■ **About this task**: List each line of the data that holds the word "strained".

■ **Stored data entries**:
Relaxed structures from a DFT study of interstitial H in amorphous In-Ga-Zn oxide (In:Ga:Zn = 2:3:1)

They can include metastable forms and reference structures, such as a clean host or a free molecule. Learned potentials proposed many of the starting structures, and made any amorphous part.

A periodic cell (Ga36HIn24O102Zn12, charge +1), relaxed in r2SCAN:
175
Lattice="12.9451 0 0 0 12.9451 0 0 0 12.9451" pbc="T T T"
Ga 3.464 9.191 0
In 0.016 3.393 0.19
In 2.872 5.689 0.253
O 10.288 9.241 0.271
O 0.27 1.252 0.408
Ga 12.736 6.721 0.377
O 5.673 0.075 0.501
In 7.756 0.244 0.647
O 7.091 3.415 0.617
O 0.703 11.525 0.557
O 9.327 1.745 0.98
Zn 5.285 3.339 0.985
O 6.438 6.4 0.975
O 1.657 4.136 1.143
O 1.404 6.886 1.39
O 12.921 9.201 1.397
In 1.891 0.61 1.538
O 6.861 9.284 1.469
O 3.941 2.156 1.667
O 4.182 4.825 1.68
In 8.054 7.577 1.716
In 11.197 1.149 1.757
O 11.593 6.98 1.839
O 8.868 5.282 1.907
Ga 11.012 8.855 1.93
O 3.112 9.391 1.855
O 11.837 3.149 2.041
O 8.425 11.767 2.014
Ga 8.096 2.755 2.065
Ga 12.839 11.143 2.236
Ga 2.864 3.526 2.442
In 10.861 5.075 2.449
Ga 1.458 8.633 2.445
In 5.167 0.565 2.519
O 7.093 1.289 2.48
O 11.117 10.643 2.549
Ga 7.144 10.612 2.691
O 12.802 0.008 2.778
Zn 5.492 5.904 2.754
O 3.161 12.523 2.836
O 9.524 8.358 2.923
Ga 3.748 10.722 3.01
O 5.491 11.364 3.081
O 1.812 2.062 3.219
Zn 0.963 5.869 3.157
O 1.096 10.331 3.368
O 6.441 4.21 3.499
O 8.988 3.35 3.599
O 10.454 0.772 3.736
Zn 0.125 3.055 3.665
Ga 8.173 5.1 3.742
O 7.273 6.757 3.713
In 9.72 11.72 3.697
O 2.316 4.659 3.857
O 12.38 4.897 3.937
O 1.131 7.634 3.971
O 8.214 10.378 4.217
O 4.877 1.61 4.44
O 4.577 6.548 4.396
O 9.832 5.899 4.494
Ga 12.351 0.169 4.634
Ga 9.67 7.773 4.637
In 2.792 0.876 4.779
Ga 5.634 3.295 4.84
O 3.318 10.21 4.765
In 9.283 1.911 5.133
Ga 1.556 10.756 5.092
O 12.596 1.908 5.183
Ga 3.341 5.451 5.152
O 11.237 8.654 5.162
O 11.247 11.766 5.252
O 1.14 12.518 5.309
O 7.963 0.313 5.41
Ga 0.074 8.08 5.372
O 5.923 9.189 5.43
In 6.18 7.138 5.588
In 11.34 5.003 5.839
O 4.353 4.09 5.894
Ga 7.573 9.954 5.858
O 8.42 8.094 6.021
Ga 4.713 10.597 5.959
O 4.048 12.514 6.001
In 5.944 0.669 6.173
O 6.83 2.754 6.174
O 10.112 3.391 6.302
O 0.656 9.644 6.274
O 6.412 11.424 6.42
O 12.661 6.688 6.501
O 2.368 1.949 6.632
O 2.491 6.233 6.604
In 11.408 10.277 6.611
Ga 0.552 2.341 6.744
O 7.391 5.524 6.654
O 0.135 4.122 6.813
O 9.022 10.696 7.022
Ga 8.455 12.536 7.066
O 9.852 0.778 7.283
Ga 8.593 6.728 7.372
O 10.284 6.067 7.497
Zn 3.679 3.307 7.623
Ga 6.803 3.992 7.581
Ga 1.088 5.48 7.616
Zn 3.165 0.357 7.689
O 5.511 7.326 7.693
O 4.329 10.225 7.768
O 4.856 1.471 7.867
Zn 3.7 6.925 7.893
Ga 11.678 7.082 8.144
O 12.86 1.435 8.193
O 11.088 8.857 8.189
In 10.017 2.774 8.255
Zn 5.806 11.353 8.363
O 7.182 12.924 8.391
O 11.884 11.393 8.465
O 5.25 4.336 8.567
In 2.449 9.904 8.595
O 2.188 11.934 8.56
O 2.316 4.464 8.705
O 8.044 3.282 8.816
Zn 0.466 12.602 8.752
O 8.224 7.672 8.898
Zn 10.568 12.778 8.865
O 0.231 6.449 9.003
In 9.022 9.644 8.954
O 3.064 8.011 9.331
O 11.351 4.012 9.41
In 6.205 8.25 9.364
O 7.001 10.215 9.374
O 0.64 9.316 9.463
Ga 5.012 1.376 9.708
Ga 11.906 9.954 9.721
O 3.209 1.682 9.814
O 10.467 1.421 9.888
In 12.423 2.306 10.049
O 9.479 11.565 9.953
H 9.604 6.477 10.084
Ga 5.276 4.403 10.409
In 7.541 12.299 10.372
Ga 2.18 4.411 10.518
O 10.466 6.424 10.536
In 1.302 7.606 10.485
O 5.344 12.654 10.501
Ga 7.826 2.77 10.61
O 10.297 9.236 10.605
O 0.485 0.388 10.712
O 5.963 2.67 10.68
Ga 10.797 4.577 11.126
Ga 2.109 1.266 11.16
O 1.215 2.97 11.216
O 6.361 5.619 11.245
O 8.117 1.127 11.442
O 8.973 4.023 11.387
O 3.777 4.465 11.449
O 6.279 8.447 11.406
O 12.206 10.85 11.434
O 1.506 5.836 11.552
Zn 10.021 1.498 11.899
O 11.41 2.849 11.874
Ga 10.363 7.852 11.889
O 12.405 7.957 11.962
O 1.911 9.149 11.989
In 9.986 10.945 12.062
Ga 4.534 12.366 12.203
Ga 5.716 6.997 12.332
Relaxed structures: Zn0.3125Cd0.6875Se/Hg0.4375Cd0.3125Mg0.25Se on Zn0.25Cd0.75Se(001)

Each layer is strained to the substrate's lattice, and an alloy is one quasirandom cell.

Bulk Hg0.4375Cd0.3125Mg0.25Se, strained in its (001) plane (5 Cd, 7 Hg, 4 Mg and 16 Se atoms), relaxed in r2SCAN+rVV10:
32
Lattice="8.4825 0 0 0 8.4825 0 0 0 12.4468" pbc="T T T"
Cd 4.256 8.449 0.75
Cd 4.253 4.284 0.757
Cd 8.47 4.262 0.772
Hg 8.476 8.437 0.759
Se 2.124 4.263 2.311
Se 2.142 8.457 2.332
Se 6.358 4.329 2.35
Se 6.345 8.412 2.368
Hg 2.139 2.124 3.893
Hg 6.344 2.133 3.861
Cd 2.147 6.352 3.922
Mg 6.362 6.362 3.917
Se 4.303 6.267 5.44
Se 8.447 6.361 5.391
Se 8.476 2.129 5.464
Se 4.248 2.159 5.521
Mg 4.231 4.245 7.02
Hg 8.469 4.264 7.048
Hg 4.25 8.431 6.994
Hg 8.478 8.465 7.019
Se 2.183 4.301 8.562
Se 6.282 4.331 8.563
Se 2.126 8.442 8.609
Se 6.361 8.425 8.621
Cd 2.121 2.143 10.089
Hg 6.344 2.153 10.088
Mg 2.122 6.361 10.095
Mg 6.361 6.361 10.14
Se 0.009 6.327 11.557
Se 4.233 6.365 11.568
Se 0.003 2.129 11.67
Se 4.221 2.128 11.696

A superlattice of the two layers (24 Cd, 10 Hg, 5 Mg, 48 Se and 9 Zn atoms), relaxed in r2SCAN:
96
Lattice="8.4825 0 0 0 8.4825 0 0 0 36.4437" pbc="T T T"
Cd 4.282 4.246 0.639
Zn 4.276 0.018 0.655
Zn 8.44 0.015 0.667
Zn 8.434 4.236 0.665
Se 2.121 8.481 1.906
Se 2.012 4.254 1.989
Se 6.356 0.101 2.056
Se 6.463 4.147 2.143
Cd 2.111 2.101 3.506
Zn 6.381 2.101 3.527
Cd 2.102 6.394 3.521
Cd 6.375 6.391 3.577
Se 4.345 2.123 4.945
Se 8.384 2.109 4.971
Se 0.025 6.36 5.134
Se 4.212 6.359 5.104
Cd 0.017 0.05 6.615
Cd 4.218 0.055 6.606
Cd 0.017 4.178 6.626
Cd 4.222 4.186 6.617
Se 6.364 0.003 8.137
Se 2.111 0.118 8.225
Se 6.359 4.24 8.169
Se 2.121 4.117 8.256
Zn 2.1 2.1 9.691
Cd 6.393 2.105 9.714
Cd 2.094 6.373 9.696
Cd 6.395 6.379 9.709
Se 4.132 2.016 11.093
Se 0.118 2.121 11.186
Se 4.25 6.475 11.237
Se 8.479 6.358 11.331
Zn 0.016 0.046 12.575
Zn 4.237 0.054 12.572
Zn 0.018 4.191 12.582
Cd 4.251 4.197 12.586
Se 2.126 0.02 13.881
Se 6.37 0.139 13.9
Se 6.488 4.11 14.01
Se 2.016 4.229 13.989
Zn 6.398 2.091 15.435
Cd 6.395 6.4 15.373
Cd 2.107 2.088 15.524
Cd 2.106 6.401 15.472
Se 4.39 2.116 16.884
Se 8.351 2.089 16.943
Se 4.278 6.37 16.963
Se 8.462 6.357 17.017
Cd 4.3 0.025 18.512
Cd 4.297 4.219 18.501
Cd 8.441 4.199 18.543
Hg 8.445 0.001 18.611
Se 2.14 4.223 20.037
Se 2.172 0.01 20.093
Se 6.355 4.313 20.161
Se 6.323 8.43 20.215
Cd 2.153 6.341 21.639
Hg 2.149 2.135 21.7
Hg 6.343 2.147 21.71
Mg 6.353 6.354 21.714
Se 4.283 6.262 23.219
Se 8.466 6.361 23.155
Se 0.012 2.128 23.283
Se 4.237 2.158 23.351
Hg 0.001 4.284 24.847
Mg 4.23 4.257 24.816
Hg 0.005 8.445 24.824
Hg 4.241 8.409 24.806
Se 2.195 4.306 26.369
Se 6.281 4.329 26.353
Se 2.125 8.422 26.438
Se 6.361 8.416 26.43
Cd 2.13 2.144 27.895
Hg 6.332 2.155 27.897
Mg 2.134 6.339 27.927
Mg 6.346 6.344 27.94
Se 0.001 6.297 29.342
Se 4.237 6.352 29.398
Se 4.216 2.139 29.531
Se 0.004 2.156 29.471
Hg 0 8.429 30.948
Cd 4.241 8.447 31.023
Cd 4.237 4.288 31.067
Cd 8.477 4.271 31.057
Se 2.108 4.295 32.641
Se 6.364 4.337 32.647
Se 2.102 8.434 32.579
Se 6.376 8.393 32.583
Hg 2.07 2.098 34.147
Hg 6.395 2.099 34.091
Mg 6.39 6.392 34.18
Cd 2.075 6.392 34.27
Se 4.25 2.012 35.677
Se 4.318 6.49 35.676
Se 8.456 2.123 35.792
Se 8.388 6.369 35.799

==

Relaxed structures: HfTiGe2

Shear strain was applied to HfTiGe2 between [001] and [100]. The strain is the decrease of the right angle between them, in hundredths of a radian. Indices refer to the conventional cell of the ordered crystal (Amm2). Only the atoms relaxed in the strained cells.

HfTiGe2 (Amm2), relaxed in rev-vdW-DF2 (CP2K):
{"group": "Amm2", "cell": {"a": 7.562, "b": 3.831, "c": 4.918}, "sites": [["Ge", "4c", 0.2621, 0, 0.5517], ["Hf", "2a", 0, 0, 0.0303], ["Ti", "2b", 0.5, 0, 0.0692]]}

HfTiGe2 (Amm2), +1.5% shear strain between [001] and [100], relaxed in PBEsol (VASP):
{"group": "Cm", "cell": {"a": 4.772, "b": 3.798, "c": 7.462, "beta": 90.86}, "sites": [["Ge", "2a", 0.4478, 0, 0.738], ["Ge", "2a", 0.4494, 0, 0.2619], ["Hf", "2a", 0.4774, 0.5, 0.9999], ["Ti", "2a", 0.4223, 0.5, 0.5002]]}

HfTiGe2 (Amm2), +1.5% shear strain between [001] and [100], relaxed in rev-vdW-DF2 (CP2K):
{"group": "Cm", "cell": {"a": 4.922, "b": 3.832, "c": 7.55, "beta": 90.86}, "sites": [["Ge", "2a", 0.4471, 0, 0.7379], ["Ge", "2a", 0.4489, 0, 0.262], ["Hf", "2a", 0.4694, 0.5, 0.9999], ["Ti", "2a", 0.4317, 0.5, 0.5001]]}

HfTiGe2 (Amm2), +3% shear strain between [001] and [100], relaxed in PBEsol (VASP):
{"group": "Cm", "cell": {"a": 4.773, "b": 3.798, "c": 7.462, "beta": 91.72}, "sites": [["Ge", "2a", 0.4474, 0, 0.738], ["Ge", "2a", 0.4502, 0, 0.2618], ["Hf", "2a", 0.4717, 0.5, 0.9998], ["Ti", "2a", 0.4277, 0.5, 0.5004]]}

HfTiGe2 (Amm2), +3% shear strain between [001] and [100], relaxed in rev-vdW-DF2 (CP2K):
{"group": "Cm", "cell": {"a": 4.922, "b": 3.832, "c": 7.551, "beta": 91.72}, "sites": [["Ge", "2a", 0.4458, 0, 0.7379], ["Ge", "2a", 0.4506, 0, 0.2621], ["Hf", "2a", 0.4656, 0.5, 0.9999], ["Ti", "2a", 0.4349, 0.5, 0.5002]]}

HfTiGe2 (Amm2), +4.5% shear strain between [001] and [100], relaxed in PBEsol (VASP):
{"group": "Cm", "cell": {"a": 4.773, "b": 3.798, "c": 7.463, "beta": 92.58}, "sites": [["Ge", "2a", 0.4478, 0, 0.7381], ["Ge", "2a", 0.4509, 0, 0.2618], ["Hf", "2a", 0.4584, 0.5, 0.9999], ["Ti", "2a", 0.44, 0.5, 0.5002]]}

■ **Answer for the task**:
Each layer is strained to the substrate's lattice, and an alloy is one quasirandom cell.
Bulk Hg0.4375Cd0.3125Mg0.25Se, strained in its (001) plane (5 Cd, 7 Hg, 4 Mg and 16 Se atoms), relaxed in r2SCAN+rVV10:
Shear strain was applied to HfTiGe2 between [001] and [100]. The strain is the decrease of the right angle between them, in hundredths of a radian. Indices refer to the conventional cell of the ordered crystal (Amm2). Only the atoms relaxed in the strained cells.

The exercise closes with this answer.